A Man for All Seasons

A Man for All Seasons is a 1966 film about the life of Sir Thomas More, and his refusal to bend to the will of King Henry VIII.
Directed by Fred Zinnemann. The screenplay was written by Robert Bolt, adapted from his play.

Sir Thomas More

  • I am commanded by the king to be brief, and since I am the king's obedient subject, brief I will be. I die His Majesty's good servant, but God's first.

  • It profits a man nothing to give his soul for the whole world ... but for Wales, Richard?

  • Well, as a spaniel is to water so is a man to his own self. I will not give in because I oppose it-I do-not my pride, not my spleen, nor any of my appetites, but I do-I!

  • When statesmen forsake their own private conscience for the sake of their own public duties they lead their country by a short route to chaos.

  • What is an oath then but words we say to God?

Cromwell

  • I know a man who wants to change his woman.

  • If the King destroys a man, that's proof to the King that it must have been a bad man.

Dialogue

Sir Thomas More: You threaten like a dockside bully.
Cromwell: How should I threaten?
Sir Thomas More: Like a minister of state. With justice.
Cromwell: Oh, justice is what you're threatened with.
Sir Thomas More: Then I am not threatened.



Alice: Arrest him!
More: Why, what has he done?
Margaret: He's bad!
More: There is no law against that.
Roper: There is! God's law!
More: Then God can arrest him.
Roper: Sophistication upon sophistication.
More: No, sheer simplicity. The law, Roper, the law. I know what's legal, not what's right. And I'll stick to what's legal.
Roper: Then you set man's law above God's!
More: No, far below; but let me draw your attention to a fact -- I'm not God. The currents and eddies of right and wrong, which you find such plain sailing, I can't navigate. I'm no voyager. But in the thickets of the law, oh, there I'm a forester.I doubt if there's a man alive who could follow me there, thank God.
Alice: While you talk, he's gone!
More: And go he should, if he was the Devil himself, until he broke the law!
Roper: So now you'd give the Devil benefit of law!
More: Yes. What would you do? Cut a great road through the law to get after the Devil?
Roper: I'd cut down every law in England to do that!
More: Oh? And when the last law was down, and the Devil turned round on you, where would you hide, Roper, the laws all being flat? This country's planted thick with laws from coast to coast -- man's laws, not God's -- and if you cut them down -- and you're just the man to do it -- do you really think you could stand upright in the winds that would blow then? Yes, I'd give the Devil benefit of law, for my own safety's sake.
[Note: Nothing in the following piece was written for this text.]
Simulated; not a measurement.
{"formula": "ScTe", "space_group": "P6_3/mmc", "property": "orbital make-up of the electronic states", "method": {"name": "r²SCAN+rVV10, with Löwdin's projections of the states", "program": "our DFT code", "known_error": "In our tests on 61 crystals, our DFT code and VASP agreed within 0.05 eV on a centre and 1 point on a share nine times in ten, but another choice of orbitals often changes a share by 10 to 60% of itself, and typically moves a centre by 0.1 eV, or by 0.3 for an early metal's d and 0.7 for a metal's p."}, "notes": ["Our DFT code projects the states on free atoms' orbitals, made orthogonal by Löwdin's method, and our own script averages over energy, so counts and shares are approximate.", "A shell's centre is the mean energy of the middle 80% of its filled states, over all its element's atoms, and its marks are the means around their 10% and 90% points. Its count includes its share of the bonds, so a formally empty shell has one too.", "Energies are from the Fermi level, and states are counted down to −17 eV. A shell may have gaps between its marks, so its centre is a mean and needn't be a level. Weight in a distant band can pull a mark far out, and the centre too.", "Densities of states are of both spins, and are converged to about 5%, except beside narrow peaks and in dips. Those at the Fermi level are averaged over about 0.1 eV, so beside a steep edge they take in its tail.", "The rest of the states lies in shells that aren't named, such as most elements' outer s, or in no orbital, as between the atoms. Most metals' empty p shells aren't projected on, so their neighbours' counts and shares take in part of that weight.", "The d shell of Sc is wide enough to take in part of the neighbours' states, so its weight in the filled states and at the Fermi level can be too high.", "These states are calculated without spin–orbit coupling, which would split Te 5p."], "values": {"filled_shells": {"Sc 3d": {"electrons_per_atom": 2.0, "centre_eV": -2.63, "lower_mark_eV": -7.4, "upper_mark_eV": -0.2}, "Te 5s": {"electrons_per_atom": 1.7, "centre_eV": -12.78, "lower_mark_eV": -13.3, "upper_mark_eV": -12.2}, "Te 5p": {"electrons_per_atom": 4.6, "centre_eV": -4.47, "lower_mark_eV": -6.0, "upper_mark_eV": -3.3}}, "states_at_the_fermi_level_per_eV_per_atom": 0.68, "mean_states_per_eV_per_atom_in_ranges_from_the_fermi_level": {"−1.5 to 0 eV": 0.33, "−0.3 to 0 eV": 0.57, "0 to 0.3 eV": 0.89, "0 to 1.5 eV": 1.36}, "shares_at_the_fermi_level_percent": {"Sc 3d": 86, "Te 5p": 3, "the rest": 11}, "states_at_the_fermi_level_per_eV_per_atom_of_its_element": {"Sc 3d": 1.17, "Te 5s": 0.003, "Te 5p": 0.037}}, "structure": {"cell": {"a": 4.116, "c": 6.901}, "sites": [["Sc", "2a", 0, 0, 0], ["Te", "2c", "1/3", "2/3", 0.25]], "relaxed_in": "r²SCAN+rVV10", "starting_structure": "a calculated one from the Materials Project"}, "ground_state": {"method": "r²SCAN+rVV10", "program": "our DFT code", "energy_above_hull_meV_per_atom": 0, "magnetic_order": "none"}, "notes_on_the_results": {"notes": ["Within 1.5 eV of the Fermi level the density of states, per eV and atom and averaged over about 0.1 eV, is highest (2.11) at +1.35 eV. Unaveraged, it is under 0.002, as in a gap or a very light band, from about −1.88 to −1.33 eV.", "The remaining notes are on the crystal's structure and ground state.", "Another structure of this formula, a measured one (COD 2018282) in space group P6_3/mmc too but with its atoms arranged differently, lies 17 meV per atom above the crystal."]}, "run_times": {"this_property": ["Our DFT code, r²SCAN+rVV10 single point with density of states (4 atoms, 500 k-points, 3,240-point k-mesh for the density of states): 11 s on 4 vCPUs (AMD EPYC)."]}}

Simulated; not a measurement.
{"formula": "Sr2CaBN3", "space_group": "P4/mmm", "property": "large polarons", "method": {"name": "r²SCAN, by Fröhlich's model and Feynman's solution of it, from the band masses, the Born charges and the vibrations at Γ", "program": "dft", "known_error": "In our tests on six simple semiconductors and halides, the electrons' coupling lay within 20% of the value that follows from measurements in five (listed by Devreese, arXiv:cond-mat/0004497) and was half of it in CuCl (whose measured phonon we took from memory), and holes, edges of d or f bands and compounds of Pb, Bi or Po weren't tested."}, "notes": ["Masses are in electron masses, at the polar phonons' energy from each band edge, and α is the Fröhlich coupling. The model leaves out short-range forces, which can trap a carrier whatever its α.", "The remaining notes are on the crystal's structure and ground state.", "The gap in r²SCAN is typically 20 to 30% too narrow, by our tests."], "caution": "Some of these results are doubtful; see the notes after them.", "structure": {"cell": {"a": 3.716, "c": 8.379}, "sites": [["Sr", "2g", 0, 0, 0.2849], ["Ca", "1c", 0.5, 0.5, 0], ["B", "1d", 0.5, 0.5, 0.5], ["N", "1a", 0, 0, 0], ["N", "2h", 0.5, 0.5, 0.3392]], "relaxed_in": "r²SCAN", "starting_structure": "a calculated one, made by putting other elements into a structure from the Materials Project or the Crystallography Open Database and relaxing it with the learned potential PET-OMat"}, "values": {"electron_frohlich_coupling": 2.14, "electron_polaron_binding_meV": 88, "electron_polaron_mass_m_e": 0.51, "hole_frohlich_coupling": 3.65, "hole_polaron_binding_meV": 150, "hole_polaron_mass_m_e": 5.0, "mean_longitudinal_polar_phonon_meV": 40}, "ground_state": {"method": "r²SCAN", "program": "dft", "energy_above_hull_meV_per_atom": 18, "magnetic_order": "none"}, "notes_on_the_results": {"notes": ["ε∞ is 5.04 and ε₀ is too large to be sure of, and 1/ε∞ − 1/ε₀, as a mean over directions, is 0.188. The longitudinal polar modes that screen most lie between 21 and 72 meV. One mean stands for them only roughly.", "Electrons, at Γ: the conductivity mass is 0.33, and α uses ⟨√m⟩² = 0.35. Summed over the polar modes, α is 2.14, and with a mean phonon of 40 meV the length √(ħ/2mω) is 16.6 Å. The polaron is bound by 88.2 meV, and its mass is 0.51.", "Holes, at Z: the conductivity mass is 1.0, and α uses ⟨√m⟩² = 1.1, over 2 bands. Summed over the polar modes, α is 3.65, and with a mean phonon of 39 meV the length √(ħ/2mω) is 9.2 Å. The polaron is bound by 150 meV, and its mass is 5.0. With the band's anisotropy, the coupling is taken to add to the polaron's mass as α = 5.37 would in a round band. The bands' mixing, which is left out, would make the polaron heavier. By direction and band, the masses run from about 0.29 to 30 or more, so one mass stands for them only roughly. At Γ the valence bands are within 0.02 eV of this edge, which a parabola with that conductivity mass wouldn't be, so the holes' values are rough.", "With so narrow a calculated gap, ε∞ and a light band's mass can be far off, and the polarons' values with them."]}, "run_times": {"this_property": ["r²SCAN DFPT Γ-point phonons, permittivity and Born charges with their ground state (7 atoms, 196 k-points, further k-points of its own for the field's response): 16 s on 16 vCPUs (AMD EPYC).", "r²SCAN DFPT Γ-point phonons with their ground state (7 atoms, 768 k-points): 27 s on 16 vCPUs (AMD EPYC).", "r²SCAN single point with band energies, 2 runs (7 atoms, 72 k-points, bands at 49 k-points): 10 to 16 s each on 4 vCPUs (Intel Xeon).", "Together these used 13 vCPU-minutes."]}}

Cromwell: Yet how can this be? Because this silence betokened, nay, this silence was, not silence at all, but most eloquent denial!
Sir Thomas More: Not so. Not so, Master Secretary. The maxim is "Qui tacet consentire": the maxim of the law is "Silence gives consent". If therefore you wish to construe what my silence betokened, you must construe that I consented, not that I denied.
Cromwell: Is that in fact what the world construes from it? Do you pretend that is what you wish the world to construe from it?
Sir Thomas More: The world must construe according to its wits; this court must construe according to the law.
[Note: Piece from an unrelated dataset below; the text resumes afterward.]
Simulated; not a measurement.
{"formula": "TiVMoAl", "space_group": "F-43m", "property": "magnetic moments under pressure", "method": {"name": "r²SCAN, from cells of slightly less and more volume with the shape and atoms relaxed, at 0 K", "program": "dft", "known_error": "In our tests of r²SCAN on three strongly magnetic metals, the net moment's fall with pressure was within 12% of the measured one in two of them, but three times too small in YFe₂, and in 29 crystals whose d ln m/d ln V was 1 or more, another meta-GGA found no magnetic order in half, and typically differed by a factor of two in the rest."}, "notes": ["The remaining notes are on the crystal's structure and ground state.", "r²SCAN can give a metal moments that are too large, or that the real one lacks, and can choose the wrong order."], "values": {"log_moment_slope_with_log_volume": 3.74, "hydrostatic_bulk_modulus_GPa": 156}, "structure": {"cell": {"a": 6.231}, "sites": [["Ti", "4a", 0, 0, 0], ["V", "4b", 0.5, 0.5, 0.5], ["Mo", "4c", 0.25, 0.25, 0.25], ["Al", "4d", 0.75, 0.75, 0.75]], "relaxed_in": "r²SCAN", "starting_structure": "a calculated one from the Alexandria database"}, "ground_state": {"method": "r²SCAN", "program": "dft", "energy_above_hull_meV_per_atom": 28, "magnetic_order": "ferrimagnetic"}, "notes_on_the_results": {"notes": ["With 2% less and more volume (steps of 0.02 in ln V), and the shape and atoms relaxed, in the same magnetic order, the pressure changes by +3.26 and −3.00 GPa, which is a bulk modulus of 156 GPa.", "The integral of the spin density's size, which is 0.72 μB per atom, changes by −7.59% when squeezed and by +7.36% when stretched, so d ln m/d ln V is 3.74. The net moment changes by −0.002 and 0.000 μB per formula unit."]}, "run_times": {"this_property": ["r²SCAN relaxation in a fixed cell, 3 runs (4 atoms, 15×15×15 k-mesh, spin-polarised, 1 step): 7 to 9 s each on 16 vCPUs, summing to 24 s."]}}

The Duke of Norfolk: Oh confound all this. I'm not a scholar, I don't know whether the marriage was lawful or not but dammit, Thomas, look at these names! Why can't you do as I did and come with us, for fellowship!
Sir Thomas More: And when we die, and you are sent to heaven for doing your conscience, and I am sent to hell for not doing mine, will you come with me, for fellowship?




Sir Thomas More: Why not be a teacher? You'd be a fine teacher; perhaps a great one.
Richard Rich: If I was, who would know it?
Sir Thomas More: You; your pupils; your friends; God. Not a bad public, that.




King Henry VIII: Oh, Thomas, Thomas, Thomas! Does a man need a Pope to tell him where he's sinned? It was a sin. God's punished me. I have no son. Son after son she's borne me - all dead at birth or dead within the month. Never saw the hand of God so clear in anything. It's my bounden duty to put away the Queen and all the popes back to Peter shall not come between me and my duty! How is it that you cannot see? Everyone else does.
Sir Thomas More: Then why does your Grace need my poor support?
King Henry VIII: Because you're honest... and what is more to the purpose, you're known to be honest. There are those like Norfolk who follow me because I wear the crown; and those like Master Cromwell who follow me because they are jackals with sharp teeth and I'm their tiger; there's a mass that follows me because it follows anything that moves. And then there's you...
Sir Thomas More: I am sick to think how much I must displease your Grace.
King Henry VIII: No, Thomas, I respect your sincerity. But respect... man, that's water in the desert.